If the coalition KDH party requests the Constitutional Court examine the Press Code, it would prefer to do it in coordination with SDKÚ rather than with the ethnic-Hungarian SMK, KDH vice-chairman Martin Fronc said on May 29 in response to the SMK initiative announced earlier in the day.
"KDH's support for SMK can hardly be expected," he said, alluding to the breakdown in opposition parties' relations following the SMK's controversial decision to support the approval of the Lisbon Treaty in parliament in exchange for some preferential touch-ups to the proposed Education Act. The other two opposition parties wanted to block the treaty in order to get wholesale changes to the Press Code.

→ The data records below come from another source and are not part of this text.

{"compound": "orthorhombic NiCoPr4", "space_group": "Pmc21", "method": "r²SCAN, quasi-harmonic to first order", "direction-averaged linear expansion coefficient αL(300 K) computed with the r2SCAN functional [×10⁻⁶ K⁻¹]": 10.7, "r²SCAN mean coefficient of linear thermal expansion (CLTE) between 300 and 1000 K [×10⁻⁶ K⁻¹]": 11.0, "thermodynamic Gruneisen parameter γth at T = 300 K from the r2SCAN meta-GGA": 0.92, "constant-volume thermal pressure coefficient at 300 K from the r2SCAN functional [MPa/K]": 1.45}
{"compound": "TbNi6Ge4", "space_group": "P-6m2", "method": "r²SCAN, quasi-harmonic to first order", "direction-averaged linear expansion coefficient αL(300 K) computed with the r2SCAN functional [×10⁻⁶ K⁻¹]": 11.7, "r²SCAN mean coefficient of linear thermal expansion (CLTE) between 300 and 1000 K [×10⁻⁶ K⁻¹]": 12.4, "thermodynamic Gruneisen parameter γth at T = 300 K from the r2SCAN meta-GGA": 1.94, "constant-volume thermal pressure coefficient at 300 K from the r2SCAN functional [MPa/K]": 5.65}
{"compound": "wurtz-stannite MgCu2SiSe4", "method": "r²SCAN, quasi-harmonic to first order", "direction-averaged linear expansion coefficient αL(300 K) computed with the r2SCAN functional [×10⁻⁶ K⁻¹]": 9.9, "r²SCAN mean coefficient of linear thermal expansion (CLTE) between 300 and 1000 K [×10⁻⁶ K⁻¹]": 10.6, "thermodynamic Gruneisen parameter γth at T = 300 K from the r2SCAN meta-GGA": 1.10, "constant-volume thermal pressure coefficient at 300 K from the r2SCAN functional [MPa/K]": 1.90, "coefficient of thermal expansion αa in the a direction at 300 K calculated with r2SCAN [×10⁻⁶ K⁻¹]": 9.4, "linear thermal expansion coefficient along the b axis at 300 K (r2SCAN) [×10⁻⁶ K⁻¹]": 12.5}
{"compound": "grossite Al4CaO7", "method": "r²SCAN, quasi-harmonic to first order", "direction-averaged linear expansion coefficient αL(300 K) computed with the r2SCAN functional [×10⁻⁶ K⁻¹]": 2.5, "r²SCAN mean coefficient of linear thermal expansion (CLTE) between 300 and 1000 K [×10⁻⁶ K⁻¹]": 4.1, "thermodynamic Gruneisen parameter γth at T = 300 K from the r2SCAN meta-GGA": 0.41, "constant-volume thermal pressure coefficient at 300 K from the r2SCAN functional [MPa/K]": 0.91, "experiment": "linear thermal expansion coefficient 5 10⁻⁶/K (273 to 1123 K)"}
{"compound": "orthorhombic Lu2SrO4", "space_group": "Pnma", "method": "r²SCAN, quasi-harmonic to first order", "direction-averaged linear expansion coefficient αL(300 K) computed with the r2SCAN functional [×10⁻⁶ K⁻¹]": 9.5, "r²SCAN mean coefficient of linear thermal expansion (CLTE) between 300 and 1000 K [×10⁻⁶ K⁻¹]": 10.53, "thermodynamic Gruneisen parameter γth at T = 300 K from the r2SCAN meta-GGA": 1.50, "constant-volume thermal pressure coefficient at 300 K from the r2SCAN functional [MPa/K]": 3.73}
{"compound": "orthorhombic Ta2TmN4", "space_group": "Cmcm", "method": "r²SCAN, quasi-harmonic to first order", "direction-averaged linear expansion coefficient αL(300 K) computed with the r2SCAN functional [×10⁻⁶ K⁻¹]": 7.3, "r²SCAN mean coefficient of linear thermal expansion (CLTE) between 300 and 1000 K [×10⁻⁶ K⁻¹]": 8.48, "thermodynamic Gruneisen parameter γth at T = 300 K from the r2SCAN meta-GGA": 2.15, "constant-volume thermal pressure coefficient at 300 K from the r2SCAN functional [MPa/K]": 5.90}
{"compound": "cubic Al5Bi3O12", "space_group": "Ia-3d", "method": "r²SCAN, quasi-harmonic to first order", "direction-averaged linear expansion coefficient αL(300 K) computed with the r2SCAN functional [×10⁻⁶ K⁻¹]": 10.7, "r²SCAN mean coefficient of linear thermal expansion (CLTE) between 300 and 1000 K [×10⁻⁶ K⁻¹]": 12.1, "thermodynamic Gruneisen parameter γth at T = 300 K from the r2SCAN meta-GGA": 2.08, "constant-volume thermal pressure coefficient at 300 K from the r2SCAN functional [MPa/K]": 5.45}
{"compound": "epsilon-FeSi", "space_group": "P213", "method": "r²SCAN, quasi-harmonic to first order", "direction-averaged linear expansion coefficient αL(300 K) computed with the r2SCAN functional [×10⁻⁶ K⁻¹]": 8.4, "r²SCAN mean coefficient of linear thermal expansion (CLTE) between 300 and 1000 K [×10⁻⁶ K⁻¹]": 9.3, "thermodynamic Gruneisen parameter γth at T = 300 K from the r2SCAN meta-GGA": 1.45, "constant-volume thermal pressure coefficient at 300 K from the r2SCAN functional [MPa/K]": 4.70, "experiment": "linear thermal expansion coefficient 12.7 10⁻⁶/K (293 to 1343 K)"}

According to HISS, BeCu2SnTe4 in I-4 (remark: doubtful) has an electron effective mass of 0.22 m_e.

At the r²SCAN level, Ag2Al4CuIr in P3m1 (-0.8% strain applied along the [11-20] axis) shows a mean transverse strain of 0.283 %.

At the HSE06+D3 level, LuAlBr2Cl4 in P1 shows a volume of 28.2 Å³/atom.

According to PBEsol, MgSnP2 in I-42d has an elastic constant C44 of 36.84 GPa, a highest zone-centre vibration of the computed cell of 359.7 cm⁻¹, a Poisson's ratio (Hill average) of 0.313, a longitudinal speed of sound in a polycrystal of 5.271 km/s, a transverse speed of sound in a polycrystal of 2.749 km/s and an elastic Debye temperature of 313.9 K.

At the r²SCAN level, CsH2I in Pmmn shows a lattice constant a of 5.500 Å, a lattice constant b of 5.694 Å, a lattice constant c of 8.097 Å, a density of 3.429 g/cm³ and a mean distance to the nearest neighbour of 1.979 Å.

At the r²SCAN level, GeLi2MoN4 in I-4 (remark: doubtful: two programs disagree under PBEsol) shows a formation energy of -0.56 eV/atom.

At the PBEsol level, CdN4Zr3 in I4/mmm shows a lowest optical phonon at the zone centre (negative if imaginary) of 120.0 cm⁻¹.

According to HSE03, Ti2CuAg3 in P-6m2 (+0.75% biaxial strain in the (11-20) plane) has a density of states within about 0.2 eV of the Fermi level of 0.642 states/eV per atom, an energy relative to the unstrained cell of 1.147 meV/atom and a mean in-plane stress, positive in tension of 1.426 GPa.

According to r2SCAN+D3(BJ), ClP3 in Cmc21 has a density of 2.660 g/cm³, a mean distance to the nearest neighbour of 2.117 Å, a lattice constant b of 13.06 Å and a mean distance from the P site to its first shell of neighbours of 2.147 Å.

According to HISS+SOC, Pt3Al in Pm-3m has a volume of 14.4 Å³/atom.

According to LDA, AgCuSb2 in Amm2 has a density of states within about 0.2 eV of the Fermi level of 0.389 states/eV per atom and a mean Fermi velocity of 7.185 10⁵ m/s.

However, the SMK has now presented an analysis of some contradictions between the Press Code and the Constitution. But to submit the complaint to the Constitutional Court, the signatures of other opposition parties MPs are needed.
"It's Pál Csáky's hypocrisy to put himself in the front line in the fight for freedom of speech," SDKÚ MP Tomáš Galbavý told the TASR newswire. If Csáky's party could keep a promise, the Press Code would look differently, he added.
Along with the analysis, SMK has proposed an amendment to the Press Code that is due to be discussed in parliament in September. The amendment is expected to cover the same ground as already expressed by the opposition.
Culture Ministry spokesman Jozef Bednár said there is no reason to amend the Press Code, which hasn't even entered into force yet, and that that is constitutional.